Event data, at its most basic, consists of a “triple” of information: an event, such as a protest or attack, performed by a source actor against a target. These events and actors are automatically recognized in text, extracted, and resolved to a defined set of codes, such that “demonstrated” and “rallied in the streets” would both be coded as a “Protest” event and “Angela Merkel” and “German Ministry of Defense” would both be represented as DEU GOV. Performing this process on many millions of documents produces a set of structured data that is much easier to analyze than the raw documents.
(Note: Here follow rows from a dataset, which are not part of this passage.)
Relaxed structures: AlGa3O6

Biaxial strain was applied to AlGa3O6 in the (010) plane. Positive strain is tensile. Indices refer to the conventional cell of the ordered crystal (Cm). The atoms and the rest of the lattice relaxed, so that the only stress is the imposed one.

AlGa3O6 (Cm), +1% biaxial strain in the (010) plane, relaxed in PBEsol (Quantum ESPRESSO):
{"group": "Cm", "cell": {"a": 12.271, "b": 2.991, "c": 5.834, "beta": 103.95}, "sites": [["Al", "2a", 0.1587, 0.5, 0.3165], ["Ga", "2a", 0.0944, 0, 0.7994], ["Ga", "2a", 0.3413, 0, 0.6821], ["Ga", "2a", 0.4106, 0.5, 0.2055], ["O", "2a", 0.0008, 0.5, 0.2588], ["O", "2a", 0.0039, 0.5, 0.7426], ["O", "2a", 0.1624, 0, 0.1183], ["O", "2a", 0.1718, 0, 0.5556], ["O", "2a", 0.3228, 0.5, 0.43], ["O", "2a", 0.3332, 0.5, 0.8911]]}

AlGa3O6 (Cm), +2% biaxial strain in the (010) plane, relaxed in PBEsol (Quantum ESPRESSO):
{"group": "Cm", "cell": {"a": 12.392, "b": 2.976, "c": 5.892, "beta": 103.95}, "sites": [["Al", "2a", 0.1581, 0.5, 0.3171], ["Ga", "2a", 0.0947, 0, 0.7997], ["Ga", "2a", 0.3418, 0, 0.6812], ["Ga", "2a", 0.4102, 0.5, 0.2052], ["O", "2a", 0.0006, 0.5, 0.2599], ["O", "2a", 0.0041, 0.5, 0.7421], ["O", "2a", 0.1612, 0, 0.1183], ["O", "2a", 0.1722, 0, 0.5566], ["O", "2a", 0.3225, 0.5, 0.429], ["O", "2a", 0.3346, 0.5, 0.891]]}

AlGa3O6 (Cm), +2% biaxial strain in the (010) plane, other dimensions held, relaxed in PBEsol (Quantum ESPRESSO):
{"group": "Cm", "cell": {"a": 12.392, "b": 3.007, "c": 5.892, "beta": 103.95}, "sites": [["Al", "2a", 0.1581, 0.5, 0.3167], ["Ga", "2a", 0.0939, 0, 0.7993], ["Ga", "2a", 0.3417, 0, 0.6815], ["Ga", "2a", 0.4109, 0.5, 0.2056], ["O", "2a", 0.0004, 0.5, 0.2601], ["O", "2a", 0.0044, 0.5, 0.7419], ["O", "2a", 0.1602, 0, 0.1185], ["O", "2a", 0.1724, 0, 0.5573], ["O", "2a", 0.3223, 0.5, 0.4285], ["O", "2a", 0.3359, 0.5, 0.8906]]}
Se -3.267 -1.92 5.069
Se -3.26 -9.413 7.991
Se 3.267 -9.413 8.024
Se -4.911 -6.565 8.025
Se -1.609 -6.565 8.025
Se 4.887 -6.616 8.032
Se 0.007 -3.757 8.025
Se -1.616 -0.961 8.031
Se -8.163 -6.588 8.063
Se 1.645 -6.588 8.063
S 0.034 -9.413 8.187
S -3.259 -3.767 8.218
S 3.239 -3.759 8.187
W -1.582 -10.363 9.666
W 1.64 -10.335 9.726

In producing event data, we build on the dominant paradigm of event coding in English, which consists of automatically comparing grammatically parsed sentence text with hand-defined dictionaries using an event coding tool. The tool follows instructions about how to combine the extracted noun- and verb phrases into a direct event with a source and target, and resolves the extracted text to specified set codes defined in an ontology. An automated event coding system thus consists of two components: a set of dictionaries that map noun and verb phrases to their corresponding actor and event codes in an ontology, and an event coder that applies these dictionaries to the text and makes decisions about how to combine individual actors and actions into coded events.

The ontology we use is the CAMEO ontology, which is the current standard coding ontology for most event data. CAMEO enforces a requirement for a source actor and target actor to go along with each event. Actors and events are each assigned hierarchical codes. Actor codes begin with high-level information comprising their country or international status, following by a functional role code, such as “GOV” or “MIL”, with secondary codes providing greater detail in some cases. Event codes can be aggregated into five top level classes, 20 intermediate event types, or around 200 low-level codes. Each code is documented in the codebook, available here.

For more details on how we created the Terrier event dataset, see our technical overview.

Terrier Dataset

The Terrier dataset was generated from roughly 200 million news stories from 500 news sources around the world, ranging in dates from 1979 into 2016. The raw text of each story was obtained from LexisNexis either though special API access and later through bulk dumps provided by LexisNexis on mailed hard disks. From these news articles, we produced around 60 million events.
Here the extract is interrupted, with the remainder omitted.